The following visualization shows how the TSNE algorithm finds a representation of the biometric faceprints in 3-dimensional space. It is an iterative process that starts with a random representation and improves it progressively.
Experiment 1: Identities with more than 5 photos
For the first experiment, we will keep the people with more than 5 photos in the LFW database and, for each of these people, we will randomly choose 5 photos.
The following visualization shows how each person occupies a unique place in the space. The 5 photos of each person are so close together that it almost looks like only one photo exists. This shows us that the biometric engine is highly accurate when verifying a person against themselves, preventing someone else from impersonating us.
If we zoom in a bit, we can see (with a bit of effort because the images are so close together) that each person has 5 photos.
Finally, we can scan specific images and study which images have the closest biometric faceprint. As can be seen in the following visualization, in all cases, the 4 closest images always correspond to the same person. But it is also very interesting to see how the next closest image is already of a different person, located at a much greater distance (the distance between the images is the number next to the person’s name on the right side of the image).

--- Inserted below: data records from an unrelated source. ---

Relaxed structures: MgZnAl4O8

One point defect at a time was put into MgZnAl4O8: O vacancy (site 1 of 8); O vacancy (site 4 of 8). The perfect cell has 28 atoms. Its lattice was held, and the atoms relaxed.

MgZnAl4O8 (Cm), relaxed in PBE (VASP):
{"group": "Cm", "cell": {"a": 17.112, "b": 3.094, "c": 5.344, "beta": 96.04}, "sites": [["Al", "2a", 0.3224, 0, 0.108], ["Al", "2a", 0.3227, 0.5, 0.6071], ["Al", "2a", 0.4918, 0, 0.499], ["Al", "2a", 0.4922, 0.5, 0.9962], ["Mg", "2a", 0.166, 0.5, 0.8897], ["O", "2a", 0.0471, 0, 0.3495], ["O", "2a", 0.0491, 0.5, 0.8491], ["O", "2a", 0.2097, 0, 0.068], ["O", "2a", 0.2101, 0.5, 0.5709], ["O", "2a", 0.3237, 0.5, 0.9415], ["O", "2a", 0.3253, 0, 0.4424], ["O", "2a", 0.4381, 0, 0.145], ["O", "2a", 0.4383, 0.5, 0.6474], ["Zn", "2a", 0.163, 0, 0.3861]]}

A neutral O vacancy (site 1 of 8) in MgZnAl4O8 (Cm), 28-atom cell, relaxed in PBE (VASP):
27
Lattice="3.094 -0.5619 5.3142 3.094 0.5619 -5.3142 -1.547 8.5559 0" pbc="T T T"
O 3.126 1.382 -3.457
Al 3.097 3.387 -3.232
O 3.09 5.273 -3.058
Al 1.55 0.384 -2.652
O 1.549 3.188 -2.354
Zn 1.552 5.977 -2.05
O 1.548 7.942 -1.857
O 4.636 1.141 -0.775
O 1.552 1.097 -0.738
Al 1.542 3.114 -0.566
Al 4.646 3.146 -0.567
O 1.527 4.995 -0.353
O 4.66 5.016 -0.35
Al 3.129 0.143 0
Al 6.15 0.157 0
O -0.003 2.935 0.304
O 3.097 2.974 0.307
Mg 3.09 5.655 0.588
Mg 0.003 5.819 0.606
O 3.094 7.636 0.801
O 3.063 0.828 1.853
Al 3.092 2.813 2.087
O 3.097 4.707 2.282
Al 1.546 -0.139 2.701
O 1.546 2.665 2.965
Zn 1.54 5.419 3.257
O 1.548 7.387 3.458

A neutral O vacancy (site 4 of 8) in MgZnAl4O8 (Cm), 28-atom cell, relaxed in PBE (VASP):
27
Lattice="3.094 -0.5619 5.3142 3.094 0.5619 -5.3142 -1.547 8.5559 0" pbc="T T T"
O 3.097 1.315 -3.453
Al 3.095 3.057 -3.249
Al 1.523 0.342 -2.62
O 1.601 3.307 -2.365
Zn 1.822 5.92 -2.203
O 1.538 7.973 -1.809
O 1.516 1.205 -0.754
O 4.673 1.191 -0.748
Al 1.551 3.151 -0.554
Al 4.638 3.153 -0.549
O 1.551 5.029 -0.397
O 4.633 5.036 -0.393
Al 0.005 0.084 -0.012
Al 3.095 0.141 0.032
O 3.095 3.015 0.336
O 0 3.109 0.418
Mg 0.002 5.678 0.56
Mg 3.087 5.653 0.61
O 3.076 7.635 0.805
O 0.022 7.657 0.783
O 3.095 0.886 1.911
Al 3.096 2.872 2.111
O 3.091 4.759 2.352
Al 1.577 -0.22 2.689
O 1.496 2.74 2.955
Zn 1.252 5.322 3.096
O 1.56 7.379 3.479
Si 6.012 11.693 19.021
Si 10.687 11.388 19.185
O 8.979 8.066 19.443
Si 10.547 8.445 19.433
Si 7.408 8.518 19.35
O 6.453 7.192 19.473
O 4.52 11.469 19.625
H 1.565 6.686 19.779
O 12.154 11.79 19.782
O 1.05 3.011 20.149
O 5.095 4.994 20.058
Si 9.052 3.051 20.224
O 7.01 11.754 20.291
O 9.628 11.499 20.418
O 10.645 2.991 20.465
Si 5.589 6.421 20.622
Si 3.171 8.443 20.559
H 7.129 9.294 20.579
O 8.431 1.691 20.811
O 2.351 0.088 20.868
O 11.213 8.688 20.89
Si 8.336 0.097 21.036
O 8.386 4.297 21.026
O 4.293 7.344 20.999
O 1.669 7.956 21.035
Si 3.712 11.382 21.017
Si 0.762 -0.039 21.165
Si 12.051 2.788 21.215
O 3.395 9.829 21.34
Si 0.191 7.943 21.747
O 0.095 1.294 21.799
O 11.896 6.394 21.794
O 6.537 6.014 21.88
O 0.632 10.954 22.235
O 4.622 11.901 22.238
Si 7.441 4.721 22.286
O 12.132 3.828 22.431
H 8.245 11.977 22.463
O 6.556 3.424 22.711
Si 12.037 5.325 22.995
O 0.19 8.641 23.211
Si 0.071 10.23 23.549
O 8.306 5.13 23.598
O 1.219 5.75 23.738
Si 4.639 0.082 23.808
O 10.724 10.737 23.774
O 4.992 1.645 23.896
Si 6.188 2.688 24.109
O 10.835 5.466 24.053
O 3.178 11.944 24.43
Si 9.499 4.807 24.646
O 5.747 11.43 24.629
O 7.465 1.906 24.743
O 9.723 3.202 24.775
O 0.983 10.562 24.848
O 8.239 10.68 24.809
O 5.589 6.411 24.933
O 3.289 5.128 25.029
O 6.358 8.911 24.955
Si 9.77 11.109 25.03
O 5.65 3.811 25.131
O 9.754 0.553 25.225
Si 1.71 5.361 25.212
Si 8.941 1.942 25.425
Si 6.754 10.422 25.364
Si 4.805 5.119 25.508
Si 2.408 11.006 25.49
O 0.999 3.95 25.616
Si 6.059 7.634 25.878
O 3.31 9.716 25.869
O 9.217 5.459 26.101
O 1.349 6.586 26.215
O 10.357 10.181 26.214
O 2.903 2.432 26.664
O 7.383 7.241 26.717
O 0.445 1.535 26.82
Si 1.362 2.895 26.8
O 4.877 7.948 26.933
O 2.167 11.759 26.896
O 8.791 2.233 27.006
O 6.678 10.555 26.993
O 4.779 5.212 27.123
H 3.616 2.711 27.248
Si 8.288 6.035 27.292
Si 3.733 9.021 27.28
O 12.035 8.482 27.483
Si 1.118 7.42 27.592
Si 11.149 9.858 27.573
Si 0.912 0.221 27.683
O 7.331 4.826 27.81
O 2.439 8.305 27.93
O 12.034 11.184 27.875
O 5.431 2.948 28.086
O 1.057 3.697 28.154
Si 5.788 4.535 28.175
O 5.498 0.318 28.251
O 4.403 10.088 28.31
Si 5.824 10.891 28.359
O 9.275 0.146 28.476
Si 8.879 1.718 28.52
O 9.161 6.623 28.526
O 0.931 6.285 28.748
O 10.005 9.779 28.746
Si 5.861 1.693 29.035
O 1.265 0.752 29.175
O 7.457 1.828 29.277
Si 1.29 4.782 29.307
O 9.88 2.638 29.393
O 5.48 5.142 29.632
Si 9.383 11.087 29.566
O 2.874 4.681 29.717

Relaxed structures: Mg2Zn2S3Se

A uniaxial stress strained Mg2Zn2S3Se along [11-20]. Positive strain is tensile. The atoms and the rest of the lattice relaxed, so that the only stress is the imposed one.

Mg2Zn2S3Se (P3m1), relaxed in r2SCAN (our DFT code):
{"group": "P3m1", "cell": {"a": 3.964, "c": 12.908}, "sites": [["Mg", "1a", 0, 0, 0.2519], ["Mg", "1a", 0, 0, 0.7412], ["S", "1a", 0, 0, 0.4428], ["S", "1c", "2/3", "1/3", 0.1898], ["S", "1c", "2/3", "1/3", 0.6794], ["Se", "1a", 0, 0, 0.9418], ["Zn", "1c", "2/3", "1/3", 0.009], ["Zn", "1c", "2/3", "1/3", 0.4981]]}

Mg2Zn2S3Se (P3m1), relaxed in LDA (VASP):
{"group": "P3m1", "cell": {"a": 3.908, "c": 12.758}, "sites": [["Mg", "1a", 0, 0, 0.2524], ["Mg", "1a", 0, 0, 0.7416], ["S", "1a", 0, 0, 0.4435], ["S", "1c", "2/3", "1/3", 0.189], ["S", "1c", "2/3", "1/3", 0.6784], ["Se", "1a", 0, 0, 0.9422], ["Zn", "1c", "2/3", "1/3", 0.009], ["Zn", "1c", "2/3", "1/3", 0.4978]]}

Mg2Zn2S3Se (P3m1), relaxed in HSE12s (our DFT code):
{"group": "P3m1", "cell": {"a": 3.977, "c": 12.916}, "sites": [["Mg", "1a", 0, 0, 0.2518], ["Mg", "1a", 0, 0, 0.7408], ["S", "1a", 0, 0, 0.4423], ["S", "1c", "2/3", "1/3", 0.1908], ["S", "1c", "2/3", "1/3", 0.6802], ["Se", "1a", 0, 0, 0.9413], ["Zn", "1c", "2/3", "1/3", 0.0088], ["Zn", "1c", "2/3", "1/3", 0.4979]]}

Mg2Zn2S3Se (P3m1), -1% uniaxial strain along [11-20], relaxed in r2SCAN (our DFT code):
{"group": "Cm", "cell": {"a": 6.894, "b": 3.924, "c": 12.936, "beta": 90.04}, "sites": [["Mg", "2a", 0.0001, 0, 0.7478], ["Mg", "2a", 0.4997, 0.5, 0.2584], ["S", "2a", 0.0018, 0, 0.5574], ["S", "2a", 0.3311, 0, 0.3209], ["S", "2a", 0.3314, 0, 0.8105], ["Se", "2a", 0.0021, 0, 0.0584], ["Zn", "2a", 0.3335, 0, 0.9908], ["Zn", "2a", 0.3337, 0, 0.5017]]}

Mg2Zn2S3Se (P3m1), -1% uniaxial strain along [11-20], relaxed in PBEsol (our DFT code):
{"group": "Cm", "cell": {"a": 6.865, "b": 3.908, "c": 12.892, "beta": 90.05}, "sites": [["Mg", "2a", 0, 0, 0.7475], ["Mg", "2a", 0.4996, 0.5, 0.2584], ["S", "2a", 0.0019, 0, 0.5567], ["S", "2a", 0.3309, 0, 0.3217], ["S", "2a", 0.3313, 0, 0.8111], ["Se", "2a", 0.0023, 0, 0.0579], ["Zn", "2a", 0.3336, 0, 0.9907], ["Zn", "2a", 0.3337, 0, 0.502]]}

Mg2Zn2S3Se (P3m1), -1% uniaxial strain along [11-20], relaxed in LDA (VASP):
{"group": "Cm", "cell": {"a": 6.797, "b": 3.869, "c": 12.788, "beta": 90.05}, "sites": [["Mg", "2a", 0.0001, 0, 0.7473], ["Mg", "2a", 0.4996, 0.5, 0.2581], ["S", "2a", 0.0019, 0, 0.5567], ["S", "2a", 0.3309, 0, 0.3219], ["S", "2a", 0.3314, 0, 0.8113], ["Se", "2a", 0.0023, 0, 0.0581], ["Zn", "2a", 0.3336, 0, 0.9908], ["Zn", "2a", 0.3337, 0, 0.5019]]}

Mg2Zn2S3Se (P3m1), -1% uniaxial strain along [11-20], relaxed in HSE12s (our DFT code):
{"group": "Cm", "cell": {"a": 6.916, "b": 3.937, "c": 12.945, "beta": 90.04}, "sites": [["Mg", "2a", 0.0001, 0, 0.748], ["Mg", "2a", 0.4998, 0.5, 0.2588], ["S", "2a", 0.0017, 0, 0.5579], ["S", "2a", 0.3312, 0, 0.32], ["S", "2a", 0.3315, 0, 0.8095], ["Se", "2a", 0.002, 0, 0.0589], ["Zn", "2a", 0.3334, 0, 0.991], ["Zn", "2a", 0.3336, 0, 0.5019]]}

Mg2Zn2S3Se (P3m1), -1% uniaxial strain along [11-20], relaxed in HSE06 (our DFT code):
{"group": "Cm", "cell": {"a": 6.921, "b": 3.94, "c": 12.959, "beta": 90.04}, "sites": [["Mg", "2a", 0.0001, 0, 0.748], ["Mg", "2a", 0.4998, 0.5, 0.2587], ["S", "2a", 0.0017, 0, 0.5578], ["S", "2a", 0.3312, 0, 0.3202], ["S", "2a", 0.3315, 0, 0.8097], ["Se", "2a", 0.002, 0, 0.0588], ["Zn", "2a", 0.3334, 0, 0.9909], ["Zn", "2a", 0.3336, 0, 0.5018]]}

Mg2Zn2S3Se (P3m1), +1% uniaxial strain along [11-20], relaxed in r2SCAN (our DFT code):
{"group": "Cm", "cell": {"a": 6.837, "b": 4.004, "c": 12.879, "beta": 90.04}, "sites": [["Mg", "2a", 0, 0, 0.7484], ["Mg", "2a", 0.4997, 0.5, 0.2591], ["S", "2a", 0.0018, 0, 0.557], ["S", "2a", 0.1643, 0.5, 0.3203], ["S", "2a", 0.1647, 0.5, 0.8099], ["Se", "2a", 0.0021, 0, 0.058], ["Zn", "2a", 0.1669, 0.5, 0.9912], ["Zn", "2a", 0.1671, 0.5, 0.502]]}

Mg2Zn2S3Se (P3m1), +1% uniaxial strain along [11-20], relaxed in PBEsol (our DFT code):
{"group": "Cm", "cell": {"a": 6.808, "b": 3.987, "c": 12.832, "beta": 90.05}, "sites": [["Mg", "2a", 0.4995, 0.5, 0.2591], ["Mg", "2a", 0.5, 0.5, 0.7481], ["S", "2a", 0.002, 0, 0.5563], ["S", "2a", 0.1641, 0.5, 0.3211], ["S", "2a", 0.1646, 0.5, 0.8104], ["Se", "2a", 0.0023, 0, 0.0575], ["Zn", "2a", 0.167, 0.5, 0.9911], ["Zn", "2a", 0.1672, 0.5, 0.5024]]}

Mg2Zn2S3Se (P3m1), +1% uniaxial strain along [11-20], relaxed in LDA (VASP):
{"group": "Cm", "cell": {"a": 6.739, "b": 3.947, "c": 12.728, "beta": 90.05}, "sites": [["Mg", "2a", 0, 0, 0.7479], ["Mg", "2a", 0.4995, 0.5, 0.2588], ["S", "2a", 0.0019, 0, 0.5563], ["S", "2a", 0.1641, 0.5, 0.3213], ["S", "2a", 0.1646, 0.5, 0.8107], ["Se", "2a", 0.0024, 0, 0.0576], ["Zn", "2a", 0.167, 0.5, 0.5023], ["Zn", "2a", 0.1671, 0.5, 0.9912]]}

Mg2Zn2S3Se (P3m1), +1% uniaxial strain along [11-20], relaxed in HSE12s (our DFT code):
{"group": "Cm", "cell": {"a": 6.861, "b": 4.017, "c": 12.886, "beta": 90.04}, "sites": [["Mg", "2a", 0.0001, 0, 0.7485], ["Mg", "2a", 0.4998, 0.5, 0.2595], ["S", "2a", 0.0017, 0, 0.5575], ["S", "2a", 0.1645, 0.5, 0.3195], ["S", "2a", 0.1648, 0.5, 0.8089], ["Se", "2a", 0.0021, 0, 0.0584], ["Zn", "2a", 0.1668, 0.5, 0.9914], ["Zn", "2a", 0.167, 0.5, 0.5022]]}

Mg2Zn2S3Se (P3m1), +1% uniaxial strain along [11-20], relaxed in HSE06 (our DFT code):
{"group": "Cm", "cell": {"a": 6.865, "b": 4.02, "c": 12.9, "beta": 90.04}, "sites": [["Mg", "2a", 0.0001, 0, 0.7485], ["Mg", "2a", 0.4997, 0.5, 0.2594], ["S", "2a", 0.0017, 0, 0.5574], ["S", "2a", 0.1644, 0.5, 0.3197], ["S", "2a", 0.1648, 0.5, 0.8091], ["Se", "2a", 0.0021, 0, 0.0583], ["Zn", "2a", 0.1669, 0.5, 0.9914], ["Zn", "2a", 0.167, 0.5, 0.5022]]}

Mg2Zn2S3Se (P3m1), +2% uniaxial strain along [11-20], relaxed in r2SCAN (our DFT code):
{"group": "Cm", "cell": {"a": 6.808, "b": 4.043, "c": 12.849, "beta": 90.09}, "sites": [["Mg", "2a", 0, 0, 0.7487], ["Mg", "2a", 0.4993, 0.5, 0.2594], ["S", "2a", 0.0037, 0, 0.5568], ["S", "2a", 0.1619, 0.5, 0.32], ["S", "2a", 0.1626, 0.5, 0.8096], ["Se", "2a", 0.0044, 0, 0.0578], ["Zn", "2a", 0.1672, 0.5, 0.9914], ["Zn", "2a", 0.1675, 0.5, 0.5022]]}

Mg2Zn2S3Se (P3m1), +2% uniaxial strain along [11-20], relaxed in PBEsol (our DFT code):
{"group": "Cm", "cell": {"a": 6.778, "b": 4.026, "c": 12.8, "beta": 90.1}, "sites": [["Mg", "2a", 0.499, 0.5, 0.2595], ["Mg", "2a", 0.4999, 0.5, 0.7484], ["S", "2a", 0.004, 0, 0.5561], ["S", "2a", 0.1615, 0.5, 0.3208], ["S", "2a", 0.1624, 0.5, 0.8101], ["Se", "2a", 0.0047, 0, 0.0573], ["Zn", "2a", 0.1674, 0.5, 0.9914], ["Zn", "2a", 0.1677, 0.5, 0.5025]]}

Mg2Zn2S3Se (P3m1), +2% uniaxial strain along [11-20], relaxed in LDA (VASP):
{"group": "Cm", "cell": {"a": 6.709, "b": 3.986, "c": 12.696, "beta": 90.1}, "sites": [["Mg", "2a", 0.499, 0.5, 0.2591], ["Mg", "2a", 0.5, 0.5, 0.7482], ["S", "2a", 0.004, 0, 0.5561], ["S", "2a", 0.1614, 0.5, 0.321], ["S", "2a", 0.1624, 0.5, 0.8103], ["Se", "2a", 0.0049, 0, 0.0574], ["Zn", "2a", 0.1675, 0.5, 0.9914], ["Zn", "2a", 0.1676, 0.5, 0.5025]]}

Mg2Zn2S3Se (P3m1), +2% uniaxial strain along [11-20], relaxed in HSE12s (our DFT code):
{"group": "Cm", "cell": {"a": 6.832, "b": 4.057, "c": 12.855, "beta": 90.08}, "sites": [["Mg", "2a", 0.0002, 0, 0.7488], ["Mg", "2a", 0.4995, 0.5, 0.2599], ["S", "2a", 0.0035, 0, 0.5573], ["S", "2a", 0.1622, 0.5, 0.3192], ["S", "2a", 0.1629, 0.5, 0.8086], ["Se", "2a", 0.0042, 0, 0.0582], ["Zn", "2a", 0.167, 0.5, 0.9916], ["Zn", "2a", 0.1673, 0.5, 0.5024]]}

Mg2Zn2S3Se (P3m1), +2% uniaxial strain along [11-20], relaxed in HSE06 (our DFT code):
{"group": "Cm", "cell": {"a": 6.836, "b": 4.059, "c": 12.869, "beta": 90.09}, "sites": [["Mg", "2a", 0.0001, 0, 0.7488], ["Mg", "2a", 0.4994, 0.5, 0.2598], ["S", "2a", 0.0035, 0, 0.5572], ["S", "2a", 0.1621, 0.5, 0.3194], ["S", "2a", 0.1628, 0.5, 0.8088], ["Se", "2a", 0.0043, 0, 0.0581], ["Zn", "2a", 0.1671, 0.5, 0.9916], ["Zn", "2a", 0.1674, 0.5, 0.5023]]}

Mg2Zn2S3Se (P3m1), +2% uniaxial strain along [11-20], other dimensions held, relaxed in r2SCAN (our DFT code):
{"group": "Cm", "cell": {"a": 6.866, "b": 4.043, "c": 12.908, "beta": 90.0}, "sites": [["Mg", "2a", 0.0001, 0, 0.2512], ["Mg", "2a", 0.4997, 0.5, 0.7405], ["S", "2a", 0.0024, 0, 0.4431], ["S", "2a", 0.1635, 0.5, 0.6799], ["S", "2a", 0.1639, 0.5, 0.1903], ["Se", "2a", 0.0028, 0, 0.9423], ["Zn", "2a", 0.1669, 0.5, 0.0086], ["Zn", "2a", 0.1673, 0.5, 0.498]]}

Mg2Zn2S3Se (P3m1), +2% uniaxial strain along [11-20], other dimensions held, relaxed in PBEsol (our DFT code):
{"group": "Cm", "cell": {"a": 6.837, "b": 4.026, "c": 12.863, "beta": 90.0}, "sites": [["Mg", "2a", 0.0001, 0, 0.2515], ["Mg", "2a", 0.4996, 0.5, 0.7405], ["S", "2a", 0.0025, 0, 0.4439], ["S", "2a", 0.1633, 0.5, 0.6791], ["S", "2a", 0.1638, 0.5, 0.1898], ["Se", "2a", 0.0029, 0, 0.9429], ["Zn", "2a", 0.1671, 0.5, 0.0087], ["Zn", "2a", 0.1674, 0.5, 0.4976]]}

Mg2Zn2S3Se (P3m1), +2% uniaxial strain along [11-20], other dimensions held, relaxed in LDA (VASP):
{"group": "Cm", "cell": {"a": 6.768, "b": 3.986, "c": 12.757, "beta": 90.0}, "sites": [["Mg", "2a", 0.0002, 0, 0.2517], ["Mg", "2a", 0.4996, 0.5, 0.7408], ["S", "2a", 0.0025, 0, 0.4439], ["S", "2a", 0.1633, 0.5, 0.679], ["S", "2a", 0.1638, 0.5, 0.1895], ["Se", "2a", 0.003, 0, 0.9427], ["Zn", "2a", 0.1671, 0.5, 0.0087], ["Zn", "2a", 0.1672, 0.5, 0.4976]]}

Mg2Zn2S3Se (P3m1), +2% uniaxial strain along [11-20], other dimensions held, relaxed in HSE12s (our DFT code):
{"group": "Cm", "cell": {"a": 6.889, "b": 4.057, "c": 12.916, "beta": 90.0}, "sites": [["Mg", "2a", 0.0001, 0, 0.2512], ["Mg", "2a", 0.4998, 0.5, 0.7401], ["S", "2a", 0.0023, 0, 0.4426], ["S", "2a", 0.1637, 0.5, 0.6807], ["S", "2a", 0.164, 0.5, 0.1913], ["Se", "2a", 0.0027, 0, 0.9419], ["Zn", "2a", 0.1668, 0.5, 0.0084], ["Zn", "2a", 0.1672, 0.5, 0.4977]]}

Mg2Zn2S3Se (P3m1), +2% uniaxial strain along [11-20], other dimensions held, relaxed in HSE06 (our DFT code):
{"group": "Cm", "cell": {"a": 6.893, "b": 4.059, "c": 12.93, "beta": 90.0}, "sites": [["Mg", "2a", 0.0001, 0, 0.2511], ["Mg", "2a", 0.4998, 0.5, 0.7402], ["S", "2a", 0.0023, 0, 0.4428], ["S", "2a", 0.1636, 0.5, 0.6805], ["S", "2a", 0.164, 0.5, 0.191], ["Se", "2a", 0.0027, 0, 0.942], ["Zn", "2a", 0.1669, 0.5, 0.0085], ["Zn", "2a", 0.1673, 0.5, 0.4978]]}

In short, the biometrics engine behaves ideally: it groups all the faces of the same person at the same point in a very compact way, and never two different people share the same location.
Experiment 2: Only one image per person
In this second experiment, each person will have only one image. This will make the distance between the biometric faceprints much more significant than in the previous experiment, where there were several images of each person. Therefore, the TSNE algorithm will have to generate a representation that looks for similarities between different people.
The visualization below shows how all images are grouped into a single sphere. This behavior is ideal because it implies that the model has no relevant gender or race biases. If it did, instead of a single sphere, we would be looking at several: e.g. one sphere for men and another for women.
Finally, if we look for the closest images we can see how they are people of different race or gender in many occasions, which corroborates the absence of significant biases of the biometric model. It is also relevant to see how the numerical distance between the images is much larger than in the first experiment, which is logical because they are different people.
In the experiments carried out, we have been able to observe that:
- Facial biometrics is not a black box: some techniques allow us to visualize and understand how it works.
- The Veridas biometric model works perfectly, as demonstrated in the example with the LFW database: it groups all the faces of the same person in a tiny region and there is a lot of distance between different people.
- The Veridas biometric model shows no significant bias concerning race or gender.